The Managing Director and Chief Executive Officer of Guinness Nigeria Plc, Girish Sharma, has attributed the company’s strong start to 2026 to improved operational efficiency, decentralised decision-making, and expanded market reach, describing the performance as the outcome of a deliberate business reset.

Speaking during an interview with CNBC Africa, Sharma said the company’s recent results demonstrate not only financial resilience but also the effectiveness of a restructured operating model designed to drive sustainable growth.

“We grew distribution, we’ve become far more efficient today, and we were able to make our people more agile because we brought decision-making down to Nigeria,” he said. “The past year has been a year of reset. While 144 per cent revenue growth may not be the benchmark going forward, I see no reason why we should not continue growing at double-digit levels at the very least.”

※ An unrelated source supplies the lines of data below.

Mo 3.269 17.046 8.703
Mo 0 0.004 8.815
Se 9.844 1.894 10.343
Se 8.208 4.738 10.343
Se 11.481 4.738 10.343
Se -3.283 7.591 10.347
Se 0 7.593 10.348
Se 3.284 7.591 10.347
Se 6.563 7.578 10.343
Se 9.844 7.573 10.343
Se 13.126 7.578 10.343
Se -4.911 10.411 10.347
Se -1.637 10.421 10.342
Se 1.638 10.421 10.342
Se 4.912 10.411 10.347
Se -3.268 13.254 10.348
Se 0 13.257 10.342
Se 3.269 13.254 10.348
Se -1.628 16.098 10.347
Se 1.629 16.098 10.347
Se 3.316 1.915 10.389
Se 6.582 1.895 10.351
Se 13.107 1.895 10.352
Se 16.373 1.915 10.389
Se 0.001 2 10.407
Se -1.656 4.774 10.368
Se 1.657 4.774 10.368
Se 4.933 4.752 10.352
Se 14.756 4.752 10.352
Se 8.195 10.402 10.351
Se 11.494 10.402 10.351
Se -6.537 13.228 10.368
Se 6.538 13.228 10.368
Se 9.844 13.219 10.389
Se 8.114 16.05 10.407
Se -8.113 16.05 10.407
Se -4.882 16.097 10.368
Se 4.883 16.097 10.368
Cr 0.001 0.001 11.961

A slab (CrMo36Se72, charge +2, net moment 4 μB), relaxed in HSE06:
109
Lattice="19.6876 0 0 -9.8438 17.05 0 0 0 19" pbc="T T F"
Se 0.005 1.886 6.975
Se 3.281 1.89 6.963
Se 6.562 1.897 6.954
Se 9.847 1.894 6.954
Se 13.124 1.89 6.964
Se 16.403 1.888 6.977
Se -1.642 4.727 6.959
Se 1.64 4.735 6.956
Se 4.926 4.735 6.954
Se 8.202 4.734 6.954
Se 11.483 4.737 6.955
Se 14.767 4.733 6.957
Se -3.284 7.579 6.954
Se 0.003 7.577 6.953
Se 3.283 7.577 6.956
Se 6.565 7.58 6.963
Se 9.843 7.578 6.965
Se 13.121 7.576 6.957
Se -4.926 10.423 6.962
Se -1.642 10.419 6.954
Se 1.645 10.425 6.96
Se 4.932 10.421 6.974
Se 8.203 10.417 6.984
Se 11.475 10.424 6.976
Se -6.569 13.266 6.976
Se -3.283 13.266 6.956
Se 0.004 13.264 6.956
Se 3.287 13.265 6.976
Se 6.569 13.267 7.017
Se 9.841 13.264 7.02
Se -8.203 16.104 6.983
Se -4.922 16.105 6.965
Se -1.641 16.103 6.955
Se 1.643 16.107 6.965
Se 4.925 16.102 6.984
Se 8.202 16.093 7.017
Mo 0.014 0.006 8.645
Mo 3.287 0.003 8.626
Mo 6.567 0.006 8.61
Mo 9.839 0.002 8.61
Mo 13.122 0.001 8.627
Mo 16.392 0.008 8.647
Mo -1.638 2.84 8.623
Mo 1.648 2.847 8.617
Mo 4.922 2.842 8.61
Mo 8.205 2.839 8.607
Mo 11.483 2.845 8.61
Mo 14.758 2.846 8.618
Mo -3.281 5.685 8.608
Mo -0.003 5.683 8.608
Mo 3.284 5.68 8.607
Mo 6.565 5.683 8.61
Mo 9.841 5.679 8.61
Mo 13.126 5.68 8.608
Mo -1.639 8.522 8.605
Mo 1.642 8.527 8.608
Mo 4.92 8.519 8.617
Mo 8.203 8.516 8.626
Mo 11.487 8.523 8.618
Mo 14.762 8.523 8.609
Mo 9.839 11.347 8.647
Mo -6.564 11.366 8.624
Mo -3.279 11.372 8.609
Mo -0.003 11.369 8.608
Mo 3.284 11.364 8.622
Mo 6.566 11.351 8.645
Mo -8.186 14.223 8.647
Mo -4.918 14.209 8.618
Mo -1.638 14.207 8.608
Mo 1.635 14.212 8.618
Mo 4.907 14.219 8.647
Mo 8.205 14.206 8.674
Se 0.014 1.918 10.279
Se 3.289 1.904 10.27
Se 6.565 1.899 10.262
Se 9.843 1.896 10.262
Se 13.115 1.903 10.271
Se 16.396 1.921 10.279
Se -1.642 4.742 10.265
Se 1.642 4.746 10.262
Se 4.925 4.736 10.261
Se 8.202 4.73 10.262
Se 11.483 4.738 10.262
Se 14.766 4.744 10.264
Se -3.28 7.58 10.259
Se 0.001 7.578 10.259
Se 3.275 7.57 10.262
Se 6.557 7.566 10.27
Se 9.85 7.564 10.269
Se 13.13 7.57 10.264
Se -4.913 10.415 10.264
Se -1.641 10.416 10.258
Se 1.633 10.417 10.264
Se 4.909 10.398 10.279
Se 8.201 10.391 10.293
Se 11.499 10.399 10.282
Se 6.515 13.235 10.305
Se 9.895 13.233 10.305
Se -6.536 13.257 10.281
Se -3.273 13.262 10.265
Se -0.005 13.259 10.265
Se 3.254 13.256 10.279
Se -8.182 16.119 10.293
Se -4.906 16.106 10.269
Se -1.641 16.102 10.262
Se 1.626 16.107 10.27
Se 4.902 16.115 10.293
Se 8.203 16.155 10.305
Cr 8.208 14.201 12.047

A slab (CrMo36Se72, charge -1, net moment 5 μB), relaxed in r2SCAN+rVV10:
109
Lattice="19.822 0 0 -9.911 17.1663 0 0 0 19" pbc="T T F"
Se 3.303 1.907 7.01
Se 6.604 1.907 6.994
Se 9.911 1.906 6.987
Se 13.216 1.907 6.994
Se 16.518 1.907 7.009
Se -1.652 4.758 7.006
Se 1.651 4.757 7.006
Se 4.955 4.765 6.994
Se 8.259 4.767 6.988
Se 11.562 4.767 6.987
Se 14.866 4.765 6.994
Se -3.304 7.627 6.99
Se -0.001 7.621 6.994
Se 3.303 7.627 6.991
Se 6.606 7.629 6.987
Se 9.91 7.628 6.987
Se 13.214 7.629 6.987
Se -4.958 10.49 6.99
Se -1.653 10.489 6.99
Se 1.651 10.489 6.99
Se 4.956 10.49 6.991
Se 8.26 10.491 6.994
Se 11.56 10.491 6.994
Se -6.616 13.356 7.006
Se -3.311 13.354 6.994
Se -0.001 13.351 6.99
Se 3.309 13.354 6.994
Se 6.615 13.356 7.006
Se 9.91 13.351 7.009
Se -4.965 16.216 7.006
Se -1.654 16.212 6.991
Se 1.652 16.212 6.991
Se 4.964 16.216 7.006
Se -0.001 1.887 7.051
Se -8.276 16.221 7.051
Se 8.274 16.221 7.051
Mo 9.91 0.001 8.644
Mo 8.261 2.86 8.644
Mo 11.56 2.861 8.644
Mo 6.609 5.723 8.644
Mo 9.91 5.721 8.641
Mo 13.212 5.723 8.644
Mo -1.652 8.582 8.645
Mo 1.65 8.582 8.646
Mo 4.956 8.581 8.644
Mo 8.258 8.58 8.644
Mo 11.563 8.579 8.644
Mo 14.864 8.581 8.644
Mo -3.304 11.444 8.645
Mo -0.001 11.443 8.644
Mo 3.303 11.444 8.646
Mo -1.653 14.304 8.645
Mo 1.652 14.303 8.646
Mo 3.315 0.014 8.674
Mo 6.611 0.001 8.651
Mo 13.21 0.001 8.651
Mo 16.506 0.014 8.674
Mo 1.67 2.863 8.674
Mo 4.961 2.864 8.656
Mo 14.86 2.863 8.655
Mo 18.151 2.863 8.674
Mo -0.001 5.72 8.658
Mo 3.307 5.724 8.651
Mo 16.514 5.724 8.65
Mo 6.606 11.439 8.651
Mo 9.91 11.437 8.655
Mo 13.214 11.438 8.65
Mo -4.957 14.305 8.658
Mo 4.955 14.304 8.658
Mo 8.266 14.286 8.674
Mo 11.555 14.286 8.674
Mo 9.91 17.164 8.726
Se 3.325 1.919 10.333
Se 6.616 1.91 10.305
Se 9.911 1.907 10.3
Se 13.205 1.91 10.305
Se 16.496 1.919 10.333
Se -1.661 4.786 10.316
Se 1.659 4.786 10.316
Se 4.963 4.774 10.305
Se 8.261 4.769 10.298
Se 11.559 4.769 10.298
Se 14.858 4.774 10.305
Se -3.307 7.634 10.301
Se -0.001 7.633 10.304
Se 3.305 7.634 10.301
Se 6.607 7.629 10.3
Se 9.91 7.625 10.298
Se 13.214 7.628 10.3
Se -4.953 10.485 10.301
Se -1.651 10.49 10.299
Se 1.65 10.49 10.299
Se 4.951 10.485 10.301
Se 8.257 10.48 10.305
Se 11.563 10.48 10.305
Se -6.596 13.334 10.315
Se -3.3 13.348 10.304
Se -0.001 13.349 10.299
Se 3.299 13.348 10.304
Se 6.595 13.334 10.316
Se 9.91 13.325 10.332
Se -4.936 16.21 10.316
Se -1.647 16.211 10.301
Se 1.646 16.211 10.301
Se 4.935 16.209 10.316
Se -0.001 1.968 10.371
Se -8.206 16.18 10.37
Se 8.203 16.18 10.37
Cr 9.91 17.164 12.013

A slab (CrMo36Se72, charge -1, net moment 5 μB), relaxed in r2SCAN+rVV10:
109
Lattice="19.822 0 0 -9.911 17.1663 0 0 0 19" pbc="T T F"
Se 3.305 1.907 7.011
Se 6.606 1.908 6.996
Se 9.911 1.906 6.99
Se 13.217 1.908 6.996
Se 16.518 1.907 7.011
Se -1.651 4.759 7.007
Se 1.652 4.759 7.007
Se 4.956 4.766 6.996
Se 8.26 4.768 6.99
Se 11.563 4.768 6.99
Se 14.867 4.766 6.996
Se -3.304 7.628 6.993
Se 0 7.622 6.996
Se 3.304 7.628 6.992
Se 6.607 7.629 6.989
Se 9.911 7.629 6.99
Se 13.215 7.629 6.99
Se -4.956 10.491 6.993
Se -1.652 10.49 6.992
Se 1.652 10.49 6.992
Se 4.957 10.491 6.992
Se 8.262 10.491 6.996
Se 11.561 10.491 6.996
Se -6.615 13.356 7.007
Se -3.309 13.355 6.996
Se 0 13.352 6.992
Se 3.31 13.355 6.996
Se 6.616 13.356 7.007
Se 9.911 13.351 7.011
Se -4.963 16.217 7.007
Se -1.653 16.213 6.993
Se 1.653 16.213 6.992
Se 4.964 16.217 7.007
Se 0 1.889 7.052
Se -8.275 16.221 7.051
Se 8.276 16.222 7.052
Mo 9.911 0.001 8.646
Mo 8.262 2.861 8.646
Mo 11.56 2.861 8.646
Mo 6.61 5.724 8.646
Mo 9.911 5.722 8.644
Mo 13.213 5.724 8.646
Mo -4.956 8.582 8.646
Mo -1.651 8.583 8.647
Mo 1.652 8.583 8.647
Mo 4.957 8.582 8.645
Mo 8.259 8.58 8.646
Mo 11.564 8.58 8.646
Mo -3.303 11.444 8.647
Mo 0 11.444 8.645
Mo 3.304 11.445 8.647
Mo -1.652 14.305 8.647
Mo 1.653 14.305 8.647
Mo 0.001 0 8.726
Mo 3.316 0.014 8.675
Mo 6.612 0.002 8.652
Mo 13.211 0.002 8.652
Mo 16.506 0.015 8.675
Mo 1.671 2.864 8.675
Mo 4.962 2.864 8.657
Mo 14.861 2.864 8.657
Mo 18.151 2.864 8.675
Mo -3.307 5.725 8.652
Mo 0 5.721 8.659
Mo 3.308 5.725 8.652
Mo -6.606 11.439 8.652
Mo 6.607 11.439 8.652
Mo 9.911 11.437 8.657
Mo -4.956 14.305 8.659
Mo 4.957 14.305 8.659
Mo 8.266 14.287 8.675
Mo 11.557 14.287 8.675
Se 3.326 1.919 10.333
Se 6.617 1.91 10.307
Se 9.911 1.907 10.301
Se 13.206 1.91 10.307
Se 16.497 1.919 10.334
Se -1.66 4.786 10.317
Se 1.661 4.786 10.317
Se 4.963 4.774 10.306
Se 8.262 4.77 10.3
Se 11.56 4.77 10.3
Se 14.859 4.774 10.307
Se -3.306 7.634 10.303
Se 0.001 7.634 10.305
Se 3.306 7.634 10.303
Se 6.608 7.629 10.301
Se 9.911 7.626 10.3
Se 13.215 7.629 10.301
Se -4.952 10.486 10.303
Se -1.65 10.491 10.301
Se 1.651 10.491 10.301
Se 4.953 10.486 10.303
Se 8.258 10.481 10.307
Se 11.565 10.481 10.307
Se -6.595 13.335 10.317
Se -3.299 13.349 10.305
Se 0.001 13.35 10.301
Se 3.3 13.349 10.305
Se 6.596 13.335 10.317
Se 9.911 13.326 10.333
Se -4.935 16.21 10.317
Se -1.646 16.212 10.303
Se 1.647 16.212 10.303
Se 4.936 16.21 10.317
Se 0.001 1.97 10.369
Se -8.205 16.181 10.369
Se 8.205 16.181 10.369
Cr 0 -0.001 12.011

A slab (CrMo36Se72, charge -1, net moment 7 μB), relaxed in r2SCAN+rVV10:
109
Lattice="19.822 0 0 -9.911 17.1663 0 0 0 19" pbc="T T F"
Se 3.309 1.907 6.926
Se 6.609 1.905 6.921
Se 9.91 1.905 6.921
Se 13.212 1.908 6.923
Se -1.651 4.756 6.949
Se 1.653 4.772 6.926
Se 4.957 4.768 6.921
Se 8.26 4.768 6.919
Se 11.562 4.769 6.922
Se 14.865 4.772 6.924
Se -3.302 7.625 6.93
Se -0.001 7.624 6.931
Se 3.303 7.632 6.922
Se 6.606 7.629 6.919
Se 9.911 7.629 6.919
Se 13.216 7.633 6.921
Se -4.954 10.491 6.925
Se -1.651 10.49 6.927
Se 1.65 10.491 6.925
Se 4.953 10.489 6.921
Se 8.26 10.489 6.919
Se 11.565 10.489 6.92
Se 6.605 13.348 6.922
Se 9.915 13.348 6.924
Se -6.608 13.354 6.928
Se -3.304 13.352 6.926
Se 0.002 13.352 6.927
Se 3.308 13.356 6.929
Se -8.27 16.218 6.946
Se -4.959 16.212 6.929
Se -1.651 16.212 6.925
Se 1.657 16.214 6.93
Se 4.969 16.219 6.948
Se -0.002 1.903 6.956
Se 16.523 1.907 6.96
Se 8.262 16.218 6.956
Mo 0.004 -0.001 8.618
Mo 3.306 0.002 8.589
Mo 6.608 0 8.579
Mo 9.91 0 8.58
Mo 13.215 0.007 8.589
Mo -1.647 2.861 8.619
Mo 1.671 2.871 8.577
Mo 4.963 2.861 8.577
Mo 8.26 2.862 8.576
Mo 11.558 2.861 8.577
Mo 14.845 2.874 8.578
Mo 0.005 5.721 8.591
Mo 3.308 5.726 8.578
Mo 6.61 5.723 8.575
Mo 9.909 5.723 8.575
Mo 13.212 5.728 8.577
Mo 16.512 5.721 8.59
Mo -4.956 8.584 8.58
Mo -1.652 8.584 8.584
Mo 1.653 8.584 8.58
Mo 4.956 8.583 8.576
Mo 8.259 8.581 8.574
Mo 11.562 8.582 8.575
Mo -6.608 11.443 8.579
Mo -3.303 11.445 8.581
Mo 0 11.445 8.581
Mo 3.304 11.443 8.579
Mo 6.606 11.439 8.576
Mo 9.914 11.438 8.576
Mo -8.259 14.302 8.588
Mo -4.954 14.304 8.583
Mo -1.651 14.305 8.581
Mo 1.652 14.305 8.583
Mo 4.96 14.302 8.589
Mo 8.259 14.283 8.575
Mo 6.61 17.165 8.618
Se 3.32 1.913 10.239
Se 6.611 1.908 10.233
Se 9.908 1.908 10.233
Se 13.2 1.915 10.242
Se 1.665 4.777 10.241
Se 4.961 4.77 10.23
Se 8.26 4.77 10.23
Se 11.558 4.771 10.23
Se 14.853 4.778 10.242
Se -3.306 7.634 10.239
Se 0.003 7.633 10.238
Se 3.307 7.632 10.233
Se 6.608 7.629 10.23
Se 9.91 7.628 10.23
Se 13.212 7.633 10.233
Se -4.956 10.491 10.234
Se -1.651 10.493 10.237
Se 1.652 10.491 10.235
Se 4.956 10.487 10.232
Se 8.26 10.486 10.229
Se 11.563 10.486 10.233
Se -6.604 13.347 10.238
Se 3.304 13.348 10.237
Se 6.607 13.335 10.24
Se 9.913 13.335 10.238
Se -3.302 13.351 10.237
Se 0 13.351 10.237
Se -4.95 16.211 10.237
Se -1.651 16.213 10.235
Se 1.649 16.213 10.237
Se 0.027 1.918 10.282
Se 16.494 1.922 10.277
Se -1.651 4.784 10.257
Se -8.245 16.203 10.256
Se 4.944 16.204 10.255
Se 8.263 16.183 10.278
Cr 18.16 0.949 12.081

The remarks follow a strong opening performance for the 2026 financial year by Guinness Nigeria, which posted a 48 per cent year-on-year increase in Profit After Tax to ₦10.39 billion. Revenue rose by 4 per cent to ₦122.77 billion, while earnings per share improved and net finance costs declined significantly, reflecting tighter cost controls and improved capital efficiency.

In a move that underscores confidence in the company’s outlook, the Board approved an interim dividend of ₦2.00 per share, representing a total payout of approximately ₦4.38 billion.

The performance places Guinness Nigeria among the few consumer goods companies maintaining shareholder returns despite persistent macroeconomic challenges, including inflationary pressures and currency volatility. According to the company, the results reflect disciplined execution, a stronger balance sheet, and a business model increasingly aligned with long-term value creation.

Sharma noted that the transformation was driven by a strategic blueprint developed during his first 100 days in office, built around four key pillars: culture, operational excellence, consumer-centric innovation, and financial performance.

“First was culture; we needed to make people feel more empowered,” he explained. “Second was operational excellence through localisation, which helped us improve efficiency.”

He added that the company’s strategy places consumers at the centre of decision-making, resulting in more targeted innovation and product development.

“We became more deliberate about innovation, introducing products that align with evolving consumer needs while phasing out others,” Sharma said.

Looking ahead, he said the company’s portfolio strategy is increasingly being shaped by Nigeria’s current cost-of-living realities. While premium brands will remain important, future growth is expected to come from value-driven innovations tailored to changing consumer spending patterns.

As an example, Sharma highlighted the recent launch of Orijin Beer in PET format, describing it as part of a broader effort to redesign pack sizes and product offerings to meet shifting market demand.

He also identified growth opportunities across categories such as ready-to-drink beverages, mainstream spirits, beer, and malt drinks over the next two to three years.

“Consumer tastes are evolving quickly, and our responsibility is to stay close to those changes and respond with the right products,” he said.

For Guinness Nigeria, the reset phase appears to have laid the groundwork for a more execution-focused era, aimed at strengthening category leadership and sustaining long-term consumer relevance.